Tuesday 7 October 2014

WHAT DID YOU DO IN THE COLD WAR, DADDY? Curthoys & Damousi

WHAT DID YOU DO IN THE COLD WAR, DADDY? Personal Stories From a Troubled Time
ANN CURTHOYS & JOY DAMOUSI (eds)
NewSouth, 2014, 297 pages, $34.99 (pb)

Review by Phil Shannon

The Cold War (1946 - 1991) affected everything, so how did the conflict between the capitalist West and the Soviet East play out at the personal level, ask Ann Curthoys and Joy Damousi (History professors at Sydney and Melbourne universities) in What Did You Do In The Cold War, Daddy?  The book’s contributors try to recreate how their families experienced the Cold War in Australia.

Patrick Stalin Brislan (fortunately, this classical musician’s middle initial now stands for Sean) was the wartime son of a father who was, not surprisingly, a Communist Party of Australia (CPA) organiser, and he recalls the trouble his middle name threatened on top of the “personal physical violence” he already received from his school peers.
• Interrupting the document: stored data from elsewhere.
Calculated properties

* BiNa₅O₄ (Cm, no. 8): DFT (r2SCAN) V/N 16.2 Å³ per atom
* magnesium diiodide (R3̄m, no. 166): r²SCAN+rVV10 V/N 34.3 Å³ per atom [experiment: MgI2 (P-3m1): volume = 34.18 Å³/atom (150 K, diffraction)]
* PbFCl-type LaOI (P4/nmm): DFT (PBE) V/N 29.9 Å³ per atom [experiment: volume = 26.12 Å³/atom (diffraction)]
* dilithium carbonate (C222₁, no. 20): PBE0 V/N 9.9 Å³ per atom [experiment: Li2CO3 (C2/c): volume = 9.74 Å³/atom (diffraction)]
* Mn₃Li₅P₄ (P4̄m2, no. 115): DFT (r2SCAN) V/N 16.3 Å³ per atom
* MgTiB₂O₆ (R3̄, no. 148): DFT (r2SCAN) V/N 9.1 Å³ per atom
* GdNaK₂Cl₆ (I4/m, no. 87): r²SCAN+rVV10 V/N 28.2 Å³ per atom
* elemental selenium (Pm3̄m, no. 221): DFT (PBE) V/N 22.7 Å³ per atom [experiment: Se (P21/c): volume = 29.81 Å³/atom (299 K, diffraction)]
* FeY₂NaO₄ (P3̄m1, no. 164): r²SCAN+U V/N 14.7 Å³ per atom
* Tl₃AsS₃ (R3c, no. 161): r²SCAN+rVV10 V/N 27.7 Å³ per atom [experiment: Tl3AsS3 (R3m): volume = 26.41 Å³/atom (diffraction)]
* ScNiSr₂O₆ (Fm3̄m, no. 225): r²SCAN+U V/N 11.9 Å³ per atom
* CrCe₂N₃ (Immm, no. 71): DFT (r2SCAN) V/N 13.6 Å³ per atom
* GaZnNi₂ (P4/mmm, no. 123): DFT (r2SCAN) V/N 11.8 Å³ per atom
* rubidium niobate (P4/mbm, no. 127): r²SCAN+rVV10 V/N 13.5 Å³ per atom [experiment: RbNbO3 (P-1): volume = 17.24 Å³/atom (diffraction)]
* NbTe₂Br₂ (C2/m, no. 12): r²SCAN+rVV10 V/N 29.3 Å³ per atom
* Rb5Ni2Pd3F15 (P63/mmc): r²SCAN+U V/N 15.4 Å³ per atom
* CePtSn (P63mc): DFT (r2SCAN) V/N 23.8 Å³ per atom [experiment: CePtSn (Pna21): volume = 23.07 Å³/atom (diffraction)]
* Fe₃Co₂K₅O₁₀ (I4̄, no. 82): r²SCAN+U V/N 15.3 Å³ per atom
* ZrMgN₂ (P3m1, no. 156): DFT (r2SCAN) V/N 12.7 Å³ per atom
* Ta₃CN (P3m1, no. 156): r²SCAN+rVV10 V/N 12.5 Å³ per atom
* MgCd2WO6 (R3): r²SCANh V/N 12.1 Å³ per atom
* Cs3Zn4Sb5O18 (P321): r²SCAN+rVV10 V/N 17.3 Å³ per atom
* TiMn6Ge6 (P6/mmm): DFT (r2SCAN) V/N 13.9 Å³ per atom
* Eu₂BrClF₂ (P4mm, no. 99): DFT (r2SCAN) V/N 20.5 Å³ per atom
* Mn₂HfK₄As₄ (I4̄2m, no. 121): r²SCAN+rVV10 V/N 27.8 Å³ per atom
* Tl2HfF6 (P-3m1): r²SCAN+rVV10 V/N 16.6 Å³ per atom
* MoMnCl₄ (P422, no. 89): r²SCAN+U V/N 27.6 Å³ per atom
* Gd4Pt3Tl4 (P-43m): DFT (r2SCAN) V/N 26.9 Å³ per atom
* BaK₂S₂ (P3̄m1, no. 164): DFT (r2SCAN) V/N 32.8 Å³ per atom
* Ta₂YB₂C (I4/mmm, no. 139): DFT (r2SCAN) V/N 14.3 Å³ per atom
* SrRuP (P213): r²SCAN+rVV10 V/N 21.1 Å³ per atom
* V4C2N (C2/c), no spin: DFT (r2SCAN) V/N 9.8 Å³ per atom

George Zangalis, of Greek anti-fascist familial origins, found support as a migrant worker in the CPA  as he encountered double Cold War jeopardy, being told by a police officer when arrested as a CPA election candidate in Victoria in 1973 that ‘What’s worse than a commo bastard is a dago commo bastard’.

John Docker (culture academic) remembers the struggle between doctrinal purity and friendship as political rifts split the Old Left, including his own arguments over the New Left with his father, Ted, a founding member of the CPA.

Children of both the expelled and the expellers sense an emotionally fraught atmosphere in a party which was often enough the author of its own misfortunes because of its slavish adherence to a Moscow-imposed party line.

The temperature was cooler over at the Australian Labor Party (ALP).  Rodney Cavalier (party ‘machine operative’) was the son of an ‘unthinking Liberal’ and was unmoved by the sixties in university until, in 1968, he joined the ALP, not the  students who were ripping up Parisian cobblestones and capitalist verities.  ‘Never attracted to Marxism’, he found the serenity of often inquorate but career-smoothing ALP branch meetings more comforting.

For the ALP more broadly, the Cold War meant the wary and stumbling choreography between its Right and ‘Left’ factions, and the CPA, for union influence in the face of ‘The Movement’, B. A. Santamaria’s visceral anti-communist, anti-Labor, Catholic organisation.  The political manifestation of ‘The Movement’ was the Democratic Labor Party which housed Peter Manning (ABC and commercial journalist), from a conservative Catholic family, during his time at Sydney University, and it took many years for him to see that, at least on the Vietnam War, it might be better to be red than dead.

With Professor Martin Krygier, the historically sloppy and politically lazy equating of the left (all shades) with Stalinist authoritarianism is on display as he inherited the stale anti-communist formula which justified the switch of his father, Richard, from Polish socialist to leading Australian anti-communist and founder of the CIA-funded magazine, Quadrant.

For conservatives like the Krygiers, the Cold War was always about the class war, no matter how they dressed it up as a fight between tyranny and ‘liberal democracy’.   Stalin’s gulags and ‘the God that failed’ were only ever excuses for the reactionary social policies, intellectual conformity and ‘free enterprise’ economy that were their true religion.

Few contributors, alas, meet the, admittedly difficult, brief of the book’s editors.  As young children, informed political awareness of the Cold War was not possible so their contributions rarely bring off a successful merger of history with memoir, anecdote with analysis.

Nevertheless, their chapters can be productively compared to show that, for all its self-inflicted faults, the historical communist left in Australia, and not the Cold War Right, were on the truly right side, the side of the exploited and oppressed many, not the powerful and wealthy few.  The Cold War may be over but the class war goes on.